Agricultural & Environmental Letters (Jun 2025)
Radioisotopic labeling reveals inaccuracy of phosphorus use efficiency of ammonium phosphate fertilizers calculated by the difference method
Abstract
Abstract Management of phosphorus (P) inputs to agroecosystems is often evaluated by phosphorus use efficiency (PUE), but different calculation approaches may yield discrepancies in estimated PUE values. We evaluated PUE (i) indirectly calculated by difference in crop P uptake between a P‐fertilized versus a P‐unfertilized control (PUEdiff) and (ii) directly measured by tracing radioisotopically labeled fertilizer P (PUEisotope).
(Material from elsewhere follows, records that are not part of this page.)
Cu 2.907 0 6
Cu 7.267 0 6
Cu 11.628 0 6
Cu 0.727 1.259 6
Cu 5.087 1.259 6
Cu 9.448 1.259 6
Cu -1.454 2.518 6
Cu 2.907 2.518 6
Cu 7.267 2.518 6
Cu 0.727 3.776 6
Cu 5.087 3.776 6
Cu 9.448 3.776 6
Cu -1.454 5.035 6
Cu 2.907 5.035 6
Cu 7.267 5.035 6
Cu -3.634 6.294 6
Cu 0.727 6.294 6
Cu 5.087 6.294 6
Cu -1.454 7.553 6
Cu 2.907 7.553 6
Cu 7.267 7.553 6
Cu -3.634 8.811 6
Cu 0.727 8.811 6
Cu 5.087 8.811 6
Cu -5.814 10.07 6
Cu -1.453 10.07 6
Cu 2.907 10.07 6
Cu 1.454 0 8.056
Cu 5.814 0 8.056
Cu 10.174 0 8.056
Cu -0.727 1.259 8.056
Cu 3.634 1.259 8.056
Cu 7.994 1.259 8.056
Cu 1.454 2.518 8.056
Cu 5.814 2.518 8.056
Cu 10.174 2.518 8.056
Cu -0.727 3.776 8.056
Cu 3.634 3.776 8.056
Cu 7.994 3.776 8.056
Cu -2.907 5.035 8.056
Cu 1.454 5.035 8.056
Cu 5.814 5.035 8.056
Cu -0.727 6.294 8.056
Cu 3.634 6.294 8.056
Cu 7.994 6.294 8.056
Cu -2.907 7.553 8.056
Cu 1.454 7.553 8.056
Cu 5.814 7.553 8.056
Cu -5.087 8.811 8.056
Cu -0.727 8.811 8.056
Cu 3.634 8.811 8.056
Cu -2.907 10.07 8.056
Cu 1.454 10.07 8.056
Cu 5.814 10.07 8.056
Cu 10.894 1.243 10.11
Cu 2.164 1.252 10.119
Cu 6.532 1.252 10.11
Cu 0.002 2.508 10.087
Cu 4.352 2.509 10.081
Cu 8.729 2.5 10.08
Cu 2.161 3.751 10.116
Cu 6.551 3.762 10.117
Cu 10.887 3.785 10.122
Cu -0.016 5.015 10.118
Cu 4.357 5.027 10.097
Cu 8.695 5.021 10.112
Cu -2.168 6.294 10.083
Cu 2.169 6.283 10.066
Cu 6.523 6.268 10.092
Cu 4.368 7.532 10.115
Cu 8.708 7.544 10.076
Cu -0.019 7.56 10.118
Cu -2.194 8.793 10.139
Cu 2.159 8.809 10.114
Cu 6.523 8.817 10.128
Cu -4.358 10.071 10.096
Cu -0.01 10.065 10.097
Cu 4.364 10.051 10.081
Cu -2.192 11.318 10.124
Cu 2.189 11.309 10.105
Cu 6.536 11.321 10.15
Cu 7.316 0.008 12.1
Cu 2.89 2.535 12.145
Cu 7.304 2.522 12.147
Cu 11.619 2.524 12.086
Cu 5.115 3.799 12.085
Cu 2.889 5.048 12.09
Cu 0.759 6.296 12.094
Cu 9.443 6.291 12.07
Cu 2.881 7.511 12.097
Cu 7.249 7.525 12.081
Cu -3.671 8.724 12.137
Cu -1.503 10.042 12.146
Cu 2.943 10.023 12.14
Cu 2.887 0.043 12.161
Cu 11.607 0.025 12.161
Cu 5.129 1.234 12.151
Cu 9.452 1.212 12.161
Cu 0.672 1.254 12.191
Cu 0.697 3.822 12.196
Cu 9.436 3.815 12.153
Cu -1.49 5.012 12.179
Cu 7.295 5.065 12.233
Cu 5.045 6.292 12.216
Cu -1.466 7.539 12.217
Cu 5.065 8.745 12.176
Cu 0.755 8.784 12.212
Cu 7.279 10.039 12.188
S 4.326 2.418 13.877
S -4.216 10.096 13.944
S -0.118 10.068 13.903
S 8.832 2.475 13.951
S 4.626 10.072 13.977
S 0.639 2.542 14.055
S 6.118 5.646 14.096
S -1.384 6.219 14.069
H 7.491 7.631 14.573
H 9.404 5.627 14.687
H 11.622 1.646 14.913
H -1.471 3.432 14.879
H 2.637 11.004 15.02
H 7.002 1.361 15.087
C -0.874 2.547 15.096
C -2.913 6.295 15.087
C 6.731 7.054 15.101
H -3.283 7.32 15.1
H 2.617 9.22 15.057
H 6.872 3.144 15.209
C 3.234 10.108 15.184
H 0.886 0.175 15.27
H 4.195 0.467 15.294
C 7.548 2.29 15.257
H 5.884 7.697 15.334
C 3.981 1.525 15.439
C -5.246 10.503 15.41
H -0.263 8.243 15.49
C -0.583 9.284 15.498
H 7.027 9.781 15.498
H -1.667 9.342 15.6
H 2.93 1.677 15.683
H 7.158 6.643 16.017
H -0.538 2.574 16.133
H -2.647 5.981 16.098
H 4.619 1.953 16.212
H 8.07 2.262 16.213
H 3.681 10.124 16.178
H -0.093 9.839 16.297
H -4.597 10.47 16.284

Using two ammonium phosphate fertilizers of high (monoammonium phosphate [MAP]) and low (struvite) water solubility in three soils with non‐limiting extractable soil P concentrations (Mehlich‐3 P > 25 mg kg−1), we find dissimilar PUEisotope versus PUEdiff. PUEdiff often yielded negative values (77% of observations), whereas PUEisotope was (i) positive and (ii) higher (two‐ to fourfold) for MAP than struvite, and (iii) unassociated with soil Mehlich‐3 P concentrations. Thus, PUEdiff appears to underestimate PUE and miss differences in PUE among fertilizerss. Our results raise the need to reconsider calculation of PUE and to address practical challenges to in situ measurement of PUEisotope.